Changing drives from RAID to single IDE?

YesMaestro wrote on 9/27/2006, 11:34 AM
Is it possible to remove 2 drives that are in a RAID and change them to single IDEs to put in another computer? I am currently having a problem while rendering out mpg2 files from the timeline. The whole system crashes and the screen goes black and I have to reboot it. This has been happening since yesterday. I don't really have the time right now to figure out the problem as I am on a deadline. It happens in both 6&7.

Paul

Comments

ScottW wrote on 9/27/2006, 12:37 PM
Before I'd do that, because breaking a raid can be difficult, I'd suggest going on a dust-bunny patrol on your mother board. Take some canned/compressed air, blow the dust off the fan, cooling fins, memory and motherboard in general. Also blow the dust out of the power supply.

MPEG-2 rendering is very processor intensive and if you have a marginal heat situation with your CPU (or some other component), it's during an MPEG-2 render that you're going to be more likely to see issues.
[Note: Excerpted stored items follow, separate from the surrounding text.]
O 6.005 3.402 14.031
O 3.07 9.433 14.031
Ru 6.353 1.284 14.304

A slab (Mo64O4Ru), relaxed in r2SCAN+rVV10 with the first 32 atoms held:
69
Lattice="10.8912 0 0 -3.6304 10.2683 0 0 0 20" pbc="T T F"
Mo 0.908 1.284 6
Mo 3.63 1.284 6
Mo 6.353 1.284 6
Mo 9.076 1.284 6
Mo 0 3.851 6
Mo 2.723 3.851 6
Mo 5.446 3.851 6
Mo 8.168 3.851 6
Mo -0.908 6.418 6
Mo 1.815 6.418 6
Mo 4.538 6.418 6
Mo 7.261 6.418 6
Mo -1.815 8.985 6
Mo 0.908 8.985 6
Mo 3.63 8.985 6
Mo 6.353 8.985 6
Mo 0 0 8.223
Mo 2.723 0 8.223
Mo 5.446 0 8.223
Mo 8.168 0 8.223
Mo -0.908 2.567 8.223
Mo 1.815 2.567 8.223
Mo 4.538 2.567 8.223
Mo 7.261 2.567 8.223
Mo -1.815 5.134 8.223
Mo 0.908 5.134 8.223
Mo 3.63 5.134 8.223
Mo 6.353 5.134 8.223
Mo -2.723 7.701 8.223
Mo 0 7.701 8.223
Mo 2.723 7.701 8.223
Mo 5.446 7.701 8.223
Mo 3.599 1.24 10.434
Mo 6.386 1.26 10.421
Mo 5.476 3.896 10.434
Mo -0.898 6.411 10.449
Mo 0.907 1.257 10.459
Mo 9.077 1.3 10.452
Mo 0.016 3.851 10.468
Mo 2.702 3.866 10.464
Mo 8.176 3.865 10.461
Mo 1.82 6.403 10.468
Mo 4.563 6.427 10.459
Mo 7.289 6.422 10.454
Mo -1.809 8.956 10.454
Mo 0.897 8.972 10.461
Mo 3.615 8.978 10.452
Mo 6.354 8.985 10.466
Mo 4.624 2.506 12.384
Mo 9.96 2.536 12.574
Mo -1.804 5.111 12.585
Mo -2.689 7.677 12.573
Mo 0.026 7.699 12.585
Mo 2.744 7.735 12.574
Mo 5.459 7.707 12.571
Mo 4.587 10.232 12.573
Mo 7.261 10.253 12.57
Mo 2.72 0.033 12.728
Mo 1.742 2.504 12.724
Mo 7.273 2.538 12.668
Mo 0.896 5.143 12.661
Mo 6.32 5.127 12.728
Mo 3.665 5.225 12.724
Mo 1.846 10.266 12.668
O 5.783 1.687 13.883
O 2.137 4.27 14.021
O 2.539 1.409 14.234
O 4.966 4.837 14.234
Ru 3.782 3.102 14.408

A slab (Mo64O4Ru), relaxed in r2SCAN+rVV10 with the first 32 atoms held:
69
Lattice="10.8912 0 0 -3.6304 10.2683 0 0 0 20" pbc="T T F"
Mo 0.908 1.284 6
Mo 3.63 1.284 6
Mo 6.353 1.284 6
Mo 9.076 1.284 6
Mo 0 3.851 6
Mo 2.723 3.851 6
Mo 5.446 3.851 6
Mo 8.168 3.851 6
Mo -0.908 6.418 6
Mo 1.815 6.418 6
Mo 4.538 6.418 6
Mo 7.261 6.418 6
Mo -1.815 8.985 6
Mo 0.908 8.985 6
Mo 3.63 8.985 6
Mo 6.353 8.985 6
Mo 0 0 8.223
Mo 2.723 0 8.223
Mo 5.446 0 8.223
Mo 8.168 0 8.223
Mo -0.908 2.567 8.223
Mo 1.815 2.567 8.223
Mo 4.538 2.567 8.223
Mo 7.261 2.567 8.223
Mo -1.815 5.134 8.223
Mo 0.908 5.134 8.223
Mo 3.63 5.134 8.223
Mo 6.353 5.134 8.223
Mo -2.723 7.701 8.223
Mo 0 7.701 8.223
Mo 2.723 7.701 8.223
Mo 5.446 7.701 8.223
Mo 3.606 1.249 10.429
Mo 0.887 1.287 10.445
Mo -0.887 6.414 10.445
Mo 7.285 6.452 10.429
Mo 0.918 8.967 10.445
Mo 6.343 9.003 10.445
Mo 6.348 1.273 10.458
Mo 9.061 1.294 10.472
Mo 2.715 3.843 10.458
Mo 0 3.851 10.475
Mo 5.446 3.851 10.477
Mo 8.176 3.859 10.458
Mo 1.83 6.407 10.472
Mo 4.543 6.427 10.458
Mo -1.815 8.985 10.455
Mo 3.63 8.985 10.475
Mo 4.445 2.434 12.557
Mo -0.847 2.52 12.567
Mo 0.848 5.181 12.568
Mo 6.447 5.266 12.557
Mo -2.709 7.719 12.55
Mo -0.01 7.709 12.605
Mo 2.659 7.743 12.568
Mo 4.602 10.227 12.568
Mo -3.62 10.261 12.605
Mo -0.92 10.25 12.55
Mo 5.471 0.03 12.691
Mo 1.835 2.6 12.691
Mo 7.21 2.603 12.744
Mo 3.682 5.098 12.744
Mo 9.056 5.101 12.692
Mo 5.422 7.672 12.691
O 5.793 1.732 14.031
O 3.332 3.471 14.031
O 7.559 4.229 14.031
O 5.099 5.969 14.031
Ru 5.446 3.851 14.302

A slab (Mo64O4Ru), relaxed in r2SCAN+rVV10 with the first 32 atoms held:
69
Lattice="10.8912 0 0 -3.6304 10.2683 0 0 0 20" pbc="T T F"
Mo 0.908 1.284 6
Mo 3.63 1.284 6
Mo 6.353 1.284 6
Mo 9.076 1.284 6
Mo 0 3.851 6
Mo 2.723 3.851 6
Mo 5.446 3.851 6
Mo 8.168 3.851 6
Mo -0.908 6.418 6
Mo 1.815 6.418 6
Mo 4.538 6.418 6
Mo 7.261 6.418 6
Mo -1.815 8.985 6
Mo 0.908 8.985 6
Mo 3.63 8.985 6
Mo 6.353 8.985 6
Mo 0 0 8.223
Mo 2.723 0 8.223
Mo 5.446 0 8.223
Mo 8.168 0 8.223
Mo -0.908 2.567 8.223
Mo 1.815 2.567 8.223
Mo 4.538 2.567 8.223
Mo 7.261 2.567 8.223
Mo -1.815 5.134 8.223
Mo 0.908 5.134 8.223
Mo 3.63 5.134 8.223
Mo 6.353 5.134 8.223
Mo -2.723 7.701 8.223
Mo 0 7.701 8.223
Mo 2.723 7.701 8.223
Mo 5.446 7.701 8.223
Mo 0.909 1.262 10.416
Mo 3.613 1.255 10.431
Mo 2.712 3.846 10.446
Mo 8.179 3.856 10.446
Mo -0.909 6.44 10.416
Mo 7.278 6.446 10.431
Mo 6.335 1.289 10.487
Mo 9.061 1.292 10.475
Mo 0 3.851 10.469
Mo 5.446 3.851 10.481
Mo 1.831 6.409 10.475
Mo 4.556 6.412 10.486
Mo -1.815 8.985 10.451
Mo 0.92 8.975 10.452
Mo 3.63 8.985 10.478
Mo 6.341 8.995 10.452
Mo 2.693 0.031 12.554
Mo -0.874 2.485 12.581
Mo 4.487 2.479 12.584
Mo 1.829 2.568 12.644
Mo 9.062 5.133 12.644
Mo 0.874 5.216 12.581
Mo 6.404 5.223 12.584
Mo -2.693 7.67 12.554
Mo -0.001 7.712 12.591
Mo 2.64 7.789 12.582
Mo 4.621 10.181 12.582
Mo 7.262 10.257 12.592
Mo 5.486 0.012 12.697
Mo 5.406 7.689 12.697
Mo 7.255 2.634 12.795
Mo 3.636 5.066 12.795
O 8.776 3.49 13.825
O 2.115 4.211 13.826
O 5.821 1.751 14.008
O 5.07 5.95 14.008
Ru 5.445 3.851 14.357

A slab (Mo64O4Ru), relaxed in r2SCAN+rVV10 with the first 32 atoms held:
69
Lattice="10.8912 0 0 -3.6304 10.2683 0 0 0 20" pbc="T T F"
Mo 0.908 1.284 6
Mo 3.63 1.284 6
Mo 6.353 1.284 6
Mo 9.076 1.284 6
Mo 0 3.851 6
Mo 2.723 3.851 6
Mo 5.446 3.851 6
Mo 8.168 3.851 6
Mo -0.908 6.418 6
Mo 1.815 6.418 6
Mo 4.538 6.418 6
Mo 7.261 6.418 6
Mo -1.815 8.985 6
Mo 0.908 8.985 6
Mo 3.63 8.985 6
Mo 6.353 8.985 6
Mo 0 0 8.223
Mo 2.723 0 8.223
Mo 5.446 0 8.223
Mo 8.168 0 8.223
Mo -0.908 2.567 8.223
Mo 1.815 2.567 8.223
Mo 4.538 2.567 8.223
Mo 7.261 2.567 8.223
Mo -1.815 5.134 8.223
Mo 0.908 5.134 8.223
Mo 3.63 5.134 8.223
Mo 6.353 5.134 8.223
Mo -2.723 7.701 8.223
Mo 0 7.701 8.223
Mo 2.723 7.701 8.223
Mo 5.446 7.701 8.223
Mo 0.923 1.269 10.433
Mo 3.624 1.257 10.436
Mo 9.094 1.274 10.448
Mo -0.906 6.419 10.433
Mo 4.534 6.414 10.445
Mo 7.287 6.428 10.428
Mo 6.358 1.273 10.474
Mo 0.007 3.855 10.467
Mo 2.72 3.858 10.471
Mo 5.447 3.856 10.485
Mo 8.177 3.859 10.464
Mo 1.821 6.413 10.473
Mo -1.808 8.98 10.455
Mo 0.916 8.973 10.453
Mo 3.624 8.975 10.468
Mo 6.352 8.978 10.451
Mo -0.851 2.48 12.544
Mo 2.737 0.021 12.561
Mo 4.542 2.538 12.589
Mo 0.783 5.19 12.615
Mo 6.289 5.194 12.607
Mo -2.707 7.691 12.553
Mo 0.011 7.696 12.59
Mo 2.734 7.734 12.574
Mo 5.452 7.666 12.595
Mo 4.637 10.206 12.578
Mo -3.573 10.251 12.606
Mo 5.504 0.041 12.687
Mo 7.437 2.466 12.693
Mo 1.881 2.576 12.665
Mo 9.035 5.06 12.673
Mo 3.615 5.114 12.753
O 2.081 4.231 13.803
O 7.48 4.131 13.944
O 5.907 1.79 13.956
Ru 5.415 3.838 14.56
O 4.373 4.601 15.65

A slab (Mo64O4Ru), relaxed in r2SCAN+rVV10 with the first 32 atoms held:
69
Lattice="10.8912 0 0 -3.6304 10.2683 0 0 0 20" pbc="T T F"
Mo 0.908 1.284 6
Mo 3.63 1.284 6
Mo 6.353 1.284 6
Mo 9.076 1.284 6
Mo 0 3.851 6
Mo 2.723 3.851 6
Mo 5.446 3.851 6
Mo 8.168 3.851 6
Mo -0.908 6.418 6
Mo 1.815 6.418 6
Mo 4.538 6.418 6
Mo 7.261 6.418 6
Mo -1.815 8.985 6
Mo 0.908 8.985 6
Mo 3.63 8.985 6
Mo 6.353 8.985 6
Mo 0 0 8.223
Mo 2.723 0 8.223
Mo 5.446 0 8.223
Mo 8.168 0 8.223
Mo -0.908 2.567 8.223
Mo 1.815 2.567 8.223
Mo 4.538 2.567 8.223
Mo 7.261 2.567 8.223
Mo -1.815 5.134 8.223
Mo 0.908 5.134 8.223
Mo 3.63 5.134 8.223
Mo 6.353 5.134 8.223
Mo -2.723 7.701 8.223
Mo 0 7.701 8.223
Mo 2.723 7.701 8.223
Mo 5.446 7.701 8.223
Mo 3.61 1.258 10.431
Mo 6.352 1.272 10.446
Mo 4.539 6.429 10.446
Mo 7.281 6.444 10.431
Mo 0.886 8.979 10.416
Mo 6.374 8.99 10.416
Mo 0.894 1.292 10.452
Mo 9.063 1.295 10.475
Mo 2.734 3.835 10.486
Mo 0 3.851 10.477
Mo 5.446 3.851 10.481
Mo 8.157 3.866 10.486
Mo -0.894 6.41 10.452
Mo 1.828 6.406 10.475
Mo -1.815 8.985 10.452
Mo 3.63 8.985 10.469
Mo 0.011 0.002 12.591
Mo 5.442 0.013 12.644
Mo -0.796 2.518 12.582
Mo 4.473 2.49 12.584
Mo 0.796 5.184 12.581
Mo 6.419 5.211 12.584
Mo -0.011 7.7 12.592
Mo 2.634 7.705 12.581
Mo 5.448 7.687 12.644
Mo 8.129 7.719 12.554
Mo -0.868 10.252 12.554
Mo 4.626 10.264 12.581
Mo 1.814 2.611 12.697
Mo 9.077 5.093 12.697
Mo 7.195 2.55 12.796
Mo 3.695 5.15 12.796
O 6.895 0.83 13.826
O 3.995 6.869 13.825
O 3.342 3.503 14.008
O 7.551 4.196 14.008
Ru 5.446 3.85 14.357

H 8.675 4.433 16.193
H 6.643 8.817 16.327
Si 8.82 9.354 16.363
Si 5.105 4.83 16.496
O 7.236 9.569 16.486
H 10.385 1.839 17.057
Si 2.39 5.141 17.09
O 2.519 6.755 17.148
Si 3.154 8.254 17.132
Si 6.113 0.935 17.172
O 7.435 1.848 17.34
O 3.825 4.467 17.411
O 6.187 5.273 17.611
O 4.839 1.797 17.695
O 4.627 8.276 17.813
O 9.363 9.049 17.842
O 1.222 11.479 17.811
O 10.008 1.651 17.925
O 2.132 9.11 18.055
O 5.706 10.701 18.085
O 1.472 4.621 18.318
Si 8.598 2.245 18.388
O 8.682 3.871 18.525
O 8.978 6.582 18.71
Si 5.613 9.215 18.695
O 6.989 8.388 18.907
Si 1.528 10.328 18.942
Si 8.591 8.143 18.959
Si 4.507 2.337 19.183
Si 5.815 5.14 19.229
O 2.93 2.634 19.373
Si 8.662 5.183 19.481
O 5.376 3.629 19.567
H 4.798 6.11 19.629
Si 1.834 3.772 19.665
O 0.157 10.06 19.746
O 8.21 1.529 19.787
O 7.172 5.385 20.073
O 4.94 9.501 20.131
O 2.595 10.674 20.121
O 5.003 1.189 20.2
O 0.461 3.104 20.197
O 9.132 8.634 20.385
O 9.714 4.945 20.677
Si 4.127 10.799 20.657
O 2.393 4.74 20.867
Si -0.936 9.767 20.897
Si 8.696 1.234 21.292
Si -0.562 3.699 21.31
O 9.302 11.07 21.328
O 9.513 2.552 21.769
O 1.048 6.781 21.781
O 7.374 0.98 22.213
Si 1.638 5.322 22.179
O -0.202 9.11 22.183
O 4.517 10.798 22.227
O 0.383 4.311 22.496
Si 0.193 7.688 22.811
Si 5.651 11.585 23.079
O 9.97 6.831 23.24
O 2.535 5.546 23.507
O 5.274 1.625 23.881
O 8.842 4.467 24.126
O 1.14 7.912 24.107
O 4.065 3.707 24.228
O 9.777 2.037 24.338
O 5.08 5.989 24.327
O 3.937 8.179 24.29
O 6.674 8.254 24.298
O 6.177 10.664 24.286
O 2.649 1.564 24.373
O 2.387 10.107 24.351
O 8.717 10.381 24.355
O 0.008 11.254 24.354
Si 9.595 5.886 24.49
Si 3.669 5.189 24.611
Si 4.083 2.216 24.765
Si 5.322 7.512 24.835
Si 2.448 8.56 24.796
Si 7.317 9.681 24.84
Si 1.509 11.316 24.917
Si 9.64 11.631 24.905
Si 8.812 3.125 25.066
O -0.098 5.663 25.311
O 7.471 2.135 25.355
O 8.55 6.761 25.374
H 0.998 3.005 25.663
H 6.256 4.494 25.679
H -0.641 8.86 25.709
H 4.471 10.442 25.684
Relaxed structures from a DFT study of B on In's site in In2O3 (Ia-3)

They can include metastable forms and reference structures, such as a clean host or a free molecule. Learned potentials proposed many of the starting structures, and made any amorphous part.

A periodic cell (BIn31O48, charge +2), relaxed in r2SCAN:
80
Lattice="0 0 -10.1568 0 10.1568 0 10.1568 0 0" pbc="T T T"
In 5.026 0.013 -10.124
In 2.502 2.803 -10.111
In 5.067 5.045 -10.147
In 7.621 7.3 -10.145
O 1.407 6.483 -9.171
O 8.828 8.844 -9.186
O 6.473 3.741 -9.148
O 3.354 1.001 -8.924
O 9.165 1.453 -8.838
O 0.948 3.704 -8.84
O 5.98 6.567 -8.837
O 1.525 9.411 -8.843
O 6.359 0.984 -8.718
O 3.712 3.988 -8.712
O 8.795 6.085 -8.719
O 3.869 8.819 -8.729
B 2.834 9.836 -8.313
In 5.056 2.516 -7.854
In 0.032 7.648 -7.94
In 7.965 0.015 -7.642
In 2.207 5.068 -7.631
In 7.224 5.147 -7.617
In 9.993 2.722 -7.379
In 5.051 7.679 -7.304
O 2.579 9.744 -6.813
O 8.774 4.19 -6.488
O 3.714 6.12 -6.519
O 6.399 9.233 -6.513
O 6.073 3.735 -6.401
O 0.963 6.454 -6.425
O 9.203 8.775 -6.415
O 4.218 1.654 -6.203
O 8.886 1.377 -6.083
O 1.386 3.579 -6.111
O 6.448 6.495 -6.059
O 3.582 8.965 -6.065
In 5.124 0.132 -5.083
In 7.616 2.928 -5.07
In 5.078 5.131 -5.061
In 10.15 5.069 -5.065
In 2.493 7.258 -5.072
In 7.577 7.974 -5.062
In 2.645 2.267 -5.019
In 10.074 10.118 -4.985
O 6.58 1.386 -4.072
O 3.657 3.822 -4.056
O 8.711 6.426 -4.123
O 1.401 8.814 -4.132
O 1.003 1.42 -3.88
O 9.19 3.664 -3.743
O 1.319 6.035 -3.65
O 4.075 6.564 -3.743
O 6.004 8.787 -3.742
O 3.77 0.999 -3.587
O 6.41 4.146 -3.638
O 8.767 9.172 -3.617
In 5.099 2.585 -2.851
In 10.127 7.6 -2.888
In 2.223 10.145 -2.576
In 7.238 0.012 -2.498
In 2.862 5.083 -2.502
In 7.946 5.1 -2.529
In 0.003 2.568 -2.229
In 5.089 7.622 -2.192
O 8.805 1.01 -1.448
O 1.327 4.113 -1.402
O 6.409 6.059 -1.403
O 0.947 8.751 -1.381
O 3.731 9.177 -1.397
O 5.996 1.425 -1.3
O 4.073 3.602 -1.28
O 9.171 6.528 -1.337
O 1.433 1.358 -1.061
O 8.717 3.755 -0.974
O 3.663 6.395 -0.964
O 6.475 8.836 -0.911
In 0.005 0.053 -0.059
In 2.488 7.915 -0.115
In 7.575 2.233 -0.019
In 10.132 5.115 -0.019

A periodic cell (BIn31O48, charge +2), relaxed in r2SCAN:
80
Lattice="0 0 -10.1568 0 10.1568 0 10.1568 0 0" pbc="T T T"
In 10.139 5.081 -10.153
In 7.639 7.271 -10.154
In 2.482 2.829 -10.093
In 5.082 5.027 -10.146
In 4.982 0.044 -10.049
O 8.787 8.824 -9.187
O 6.466 3.695 -9.146
O 1.409 6.491 -9.148
O 3.21 1.102 -8.882
O 9.14 1.432 -8.831
O 0.958 3.698 -8.808
O 6.066 6.469 -8.835
O 1.434 9.444 -8.776
O 6.324 0.955 -8.675
O 3.731 4.035 -8.677
O 8.822 6.061 -8.714
O 3.996 8.675 -8.554
B 2.344 0.177 -7.977
In 0.009 7.635 -7.941
In 5.047 2.521 -7.837
In 7.954 0.002 -7.63
In 7.33 5.023 -7.618
In 2.202 5.082 -7.613
O 3.351 9.329 -7.376
In 0.046 2.509 -7.317
In 5.249 7.509 -7.264
O 1.592 0.831 -6.877
O 8.862 4.06 -6.511
O 3.754 6.197 -6.47
O 6.367 9.151 -6.469
O 6.094 3.701 -6.383
O 0.971 6.466 -6.408
O 9.178 8.729 -6.427
O 4.305 1.55 -6.198
O 8.825 1.309 -6.067
O 1.466 3.672 -6.062
O 6.568 6.39 -6.008
In 2.633 2.16 -5.126
In 7.664 2.875 -5.069
In 0.007 5.02 -5.076
In 0.066 10.112 -5.139
In 5.232 0.134 -5.042
In 5.117 5.07 -5.015
In 2.485 7.141 -5.019
In 7.648 7.946 -5.024
O 1.551 8.803 -4.202
O 3.664 3.746 -4.063
O 8.758 6.395 -4.102
O 6.62 1.362 -4.012
O 1.024 1.39 -3.859
O 9.205 3.642 -3.734
O 4.103 6.527 -3.712
O 6.034 8.746 -3.719
O 3.797 0.91 -3.616
O 6.434 4.093 -3.615
O 1.326 6.001 -3.616
O 8.86 9.178 -3.648
In 0.002 7.594 -2.881
In 5.096 2.541 -2.839
In 2.226 10.154 -2.553
In 2.879 5.041 -2.482
In 7.968 5.07 -2.521
In 7.282 10.128 -2.471
In 0.017 2.538 -2.238
In 5.075 7.622 -2.139
O 8.8 0.998 -1.439
O 1.329 4.101 -1.39
O 6.414 6.045 -1.412
O 0.965 8.751 -1.381
O 5.984 1.395 -1.266
O 4.079 3.589 -1.266
O 9.19 6.512 -1.328
O 3.72 9.195 -1.285
O 1.425 1.35 -1.045
O 8.726 3.733 -0.966
O 3.652 6.415 -0.92
O 6.452 8.823 -0.873
In 10.133 0.048 -0.051
In 7.583 2.21 -0.004
In 2.47 7.967 -0.016

A periodic cell (BIn31O48, charge +3, atomic moments summing to 0.9 μB), relaxed in r2SCAN:
80
Lattice="0 0 -10.1568 0 10.1568 0 10.1568 0 0" pbc="T T T"
In 5.06 5.093 -10.154
In 7.606 7.286 -10.14
In 2.589 8.042 -10.1
O 6.496 3.785 -9.182
O 8.812 8.808 -9.17
O 3.605 1.276 -9.126
O 1.418 6.569 -9.125
O 9.192 1.435 -8.865
O 0.954 3.743 -8.858
O 5.948 6.608 -8.812
O 6.449 1.017 -8.736
O 3.721 4.061 -8.741
O 8.768 6.037 -8.727
O 1.335 9.382 -8.6
O 3.996 9.194 -8.522
B 3.395 0.319 -7.999
In 5.101 2.56 -7.982
In 10.077 7.533 -7.873
O 1.946 0.087 -7.661
In 2.208 5.069 -7.628
In 7.202 5.116 -7.608
In 7.995 10.155 -7.63
In 10.012 2.692 -7.411
In 5.037 7.669 -7.232
O 3.896 1.072 -6.768
O 8.751 4.139 -6.498
O 3.722 6.03 -6.5
O 6.462 9.191 -6.504
O 5.987 3.589 -6.396
O 0.948 6.388 -6.395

Before I'd break a raid-0, I'd get a third drive and copy everything from the raid set to the new drive. If you are breaking a raid-1, then I've had good luck with R-Studio; break the array, format one (only one) of the drives, and then use R-Studio to "recover" the files from the second drive to the first drive.

--Scott
DavidSinger wrote on 9/27/2006, 7:30 PM
Rendering m2t from timeline?
It's probably not your hard drive.

When I overdo it the screen goes blue, but the solution I've found that works is as follows:

(a) make sure the project file setting is the hdv that matches the files you are using. Extra unnecessary work is involved to down-convert on the fly for preview display otherwise.
(b) render out to AVI NTSC widescreen (great footage still looks great on current widescreen devices, even up to 8ft x 4.5ft wall projection screens through 720p HD projectors - I'm speaking from some experience here because we have such a theater at our disposal)
(c) go from 48 to 44.1 in sound.
(d) go from 5.1 to stereo.
(e) go from "best" to "good".

Each step will reduce the processing load and memory requirement, thus increase the opportunity to gain a complete render. Take it from a guy who's managed to get 40tracks and 100+ source files out to a very nice DVD for widescreen. Using V6d, by the way.
YesMaestro wrote on 9/28/2006, 7:19 AM
Cleaning out the system was the first thing I did. It wasn't terrible dusty, but the problem still occurs. I have 5 fans in the case so I know it's cooling fine. After and hour or so while rendering, the whole system decides to reboot and it gets stuck on the Bios screen and just sits there.

David, I'm rendering out mpg2s to "good" from DV with minimal effects, color correction and color curves and no more than 2 tracks of video.

Paul
JJKizak wrote on 9/28/2006, 7:37 AM
One of the easiest things to do is pull out each card/memory and re-install them and the same with the processor and use new gook on it. If that doesn't work something is failing and it won't do any good to mess with the drives. It's kind of like re-arranging identical chairs around the dinner table, begets nothing.

JJK
ScottW wrote on 9/28/2006, 7:42 AM
It still seems unlikely to me that this is a raid related issue. 5 fans doesn't mean that the CPU isn't overheating - Does your motherboard have any on-board tempurature monitoring for things like the CPU? While not usually very accurate, it can be used to give you an idea of what's going on if you are having a heat related issue (for example, if your heat sink isn't closely coupled with your CPU any longer).

I'm just going to urge caution if you decide to break your raid array - the safest way to do this will be to copy everything off the array onto some other drive before breaking the array.